NTCIR Project
NTCIR-8 ACLIA
(Advanced Cross-Lingual Information Retrieval and Question Answering)
Research Purpose Use of Test Collection

[JAPANESE] [NTCIR Home] [NTCIR Data Home]

NTCIR-8 ACLIA (Advanced Cross-Lingual Information Retrieval and Question Answering)

NTCIR-8 ACLIA test collection can be used for experiments of Complex Question Answering and Information Retrieval between Chinese (Simplified (CS), Traditional (CT)), Japanese (JA), English (EN) such as

CCLQA (Complex Cross-Lingual Question Answering including factoid questions)
- Cross-Lingual Question Answering (EN-JA/EN-CS/EN-CT subtask)*
- Monolingual Question Answering (JA-JA, CS-CS, and CT-CT subtask)
IR4QA (Information Retrieval for Question Answering)
- Cross-Lingual Information Retrieval (EN-JA/EN-CS/EN-CT subtask)*
- Monolingual Information Retrieval (JA-JA, CS-CS, and CT-CT subtask)
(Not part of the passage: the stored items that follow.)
Estimates for ideal, clean interfaces

[ML-predicted r²SCAN+rVV10] Pt(001) in contact with Bi₂O₃(1̄01) (bismite type) (remark: this method failed a lab check: a work of adhesion's change between two substrates): work of separation = 1.29 J m-2
[ML-predicted r²SCAN+rVV10] hexagonal GaN(0001)B/hexagonal LiO(0001) junction: work of separation = 2.22 J m-2
[ML-predicted r²SCAN+rVV10] Pm-3m Ba3SnO(110) on Fm-3m YH2(111): work of separation = 0.51 J m-2
[ML-predicted r²SCAN+rVV10] cubic MgAg(111)/L12 ScRh₃(111) junction: work of separation = 2.7 J m-2
[ML-predicted r²SCAN+rVV10] tetragonal CoSn₂(100)/tetragonal SrWO₄(101) junction (remark: this method failed a lab check: work of separation): work of separation = 0.46 J m-2
[ML-predicted r²SCAN+rVV10] cubic LaPb₃(100)/hcp Os(101̄1) junction: work of separation = 3.21 J m-2
[ML-predicted r²SCAN+rVV10] hexagonal Pr(0001)/cubic Co₂MnSi(110) junction: work of separation = 3.07 J m-2
[ML-predicted r²SCAN+rVV10] cubic LaSe(100)/hexagonal NiSb(101̄1) junction: work of separation = 1.87 J m-2
[ML-predicted r²SCAN+rVV10] Ca(001) on MoB2(10−14) (rhombohedral MoB2 structure) (remark: this method has passed no lab check, and failed one on pairs that react): work of separation = 2.33 J m-2
[ML-predicted r²SCAN+rVV10] rhombohedral Pt₃Te₄(0001)/rhombohedral TlBiS₂(0001) junction (remark: this method failed a lab check: work of separation): work of separation = 0.34 J m-2
[ML-predicted r²SCAN+rVV10] cubic FeNi₃(111)/hexagonal LiPd(101̄0) junction: work of separation = 3.39 J m-2
[ML-predicted r²SCAN+rVV10] Pnma Nb2C(201) on Fm-3m VH2(111): work of separation = 3.5 J m-2
[ML-predicted r²SCAN+rVV10] Immm LiC(101) on Fm-3m CaF2(111): work of separation = 0.42 J m-2
[ML-predicted r²SCAN+rVV10] hexagonal TaSi₂(101̄1)/tetragonal FePd(101) junction: work of separation = 3.64 J m-2
[ML-predicted r²SCAN+rVV10] tetragonal TiAl(001)/WC-type ZrTe(101̄0) junction: work of separation = 2.99 J m-2
[ML-predicted r²SCAN+rVV10] I4/mmm TaNi2(112) on I41/amd ZrSiO4(110) (remark: this method failed a lab check: work of separation): work of separation = 1.37 J m-2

*"X-Y subtask" means to accept a question in language X and retrieve/extract answer in language Y.

The documents are full-text of news articles in CJ languages (except for English), which were published in Asian areas from 2002 to 2005 in formal run. This test collection includes 100 Japanese topics (for JA-JA), 100 Simplified Chinese topics (for CS-CS) , 100 Traditional Chinese topics (for CT-CT), 300 English topics (100 for EN-JA, 100 for EN-CS and 100 for EN-CT), weighted answer nuggets, and answer-bearing document ID. In the IR4QA task, we shared the same topic set with CCLQA. The test collection also includes relevance judgement information for IR4QA evaluation.
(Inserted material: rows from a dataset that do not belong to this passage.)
Machine-learning estimates, not calculations

ML-predicted HSE06 run on 3C-SiC (F-43m), P on Si's site next to Y on C's site finished: E_bind ((P_Si-Y_C)• from P_Si• + Y_C×, energy released on pairing) = 1.16 eV
ML-predicted HSE06 run on monoclinic hafnium oxide (P2₁/c), nearest-neighbor Cᵢ–K_Hf pair finished: E_bind (n-type limit, EF = Ec, energy released on pairing) = -1.06 eV
ML-estimated HSE06 run on h-boron nitride (P6₃/mmc), nearest-neighbor Kᵢ–Feᵢ pair finished: E_bind ((Feᵢ-Kᵢ)′ from Feᵢ× + Kᵢ′, energy released on pairing) = 2.74 eV
ML-predicted HSE06 run on gallium nitride (GaN), nearest-neighbor N_Ga–Hf_Ga pair finished: E_bind ((Hf_Ga-N_Ga)• from Hf_Ga• + N_Ga×, energy released on pairing) = 0.76 eV
surrogate HSE06 run on HZO (HfZrO₄) (Pc), nearest-neighbor P_Hf–C_Hf pair, chemically ordered alloy finished: E_bind ((C_Hf-P_Hf)′ from C_Hf× + P_Hf′, energy released on pairing) = 1.55 eV
ML-predicted HSE06 run on diamond cubic Si (Fd-3m), Pd on Si's site next to interstitial Cl finished: E_bind ((Pd_Si-Clᵢ)× from Pd_Si′ + Clᵢ•, energy released on pairing) = 1.25 eV
surrogate HSE06 run on gallium arsenide (GaAs), nearest-neighbor Zn_Ga–Sr_Ga pair finished: E_bind ((Sr_Ga-Zn_Ga)′′ from Sr_Ga′ + Zn_Ga′, energy released on pairing) = -0.23 eV
ML-HSE06 run on aluminum nitride (AlN), nearest-neighbor P_N–Ga_Al pair finished: E_bind ((Ga_Al-P_N)••• from Ga_Al× + P_N•••, energy released on pairing) = 0.43 eV
ML-predicted HSE06 run on zinc-blende InP (F-43m), O on P's site next to interstitial Na finished: E_bind (neutral defects, energy released on pairing) = 0.55 eV
ML-HSE06 run on beta-gallium oxide, nearest-neighbor Beᵢ–Mg_Ga pair finished: E_bind ((Mg_Ga-Beᵢ)• from Mg_Ga′ + Beᵢ••, energy released on pairing) = 1.16 eV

Collection	Document Data					Task Data
	Genre	Name	Language	Year	Volume	Question		Relevance judgment
						Language	#
NTCIR-8 ACLIA	News articles	Xinhua (B)	Simplified Chinese	2002-2005	308,845	CJE	100* for each language pair	Binary pyramid nugget matching (QA); Three-level relevance judgment (IR)
		UDN (A)	Traditional Chinese	2002-2005	1,663,517
		Mainichi (B)	Japanese	2002-2005	377,941

Xinhua (B)	--For the non-participants, LDC2007T38: Chinese Gigaword Third Edition including Xinhua News Articles file is available from Linguistic　Data Consortium (LDC). The format of the document records shall be converted with this perl script.
UDN (A)	NII delivers to non-participants for research purpose use.
Mainichi (B)	--For the non-participants, Mainichi Newspaper Japanese Article Data Full-Text Article Database CD-ROMs are available for research purpose use from Nichigai Associates and Mainichi Shinbum (currently information is available in Japanese only) and the document records in the CD-ROMs shall be converted into the NTCIR standard document format by the script mai2ntc-r-utf.pl. To obtain script mai2ntc-r-utf.pl: http://research.nii.ac.jp/ntcir/tools/mai2ntc-r-utf.pl_txt README 【mai2ntc-r-utf.pl】: http://research.nii.ac.jp/ntcir/tools/READMEforMainichiScript-r-utf.txt

*Removed a few IR4QA topics from the formal run such that a very small number of relevant document has been returned. Find more detail in the overview paper.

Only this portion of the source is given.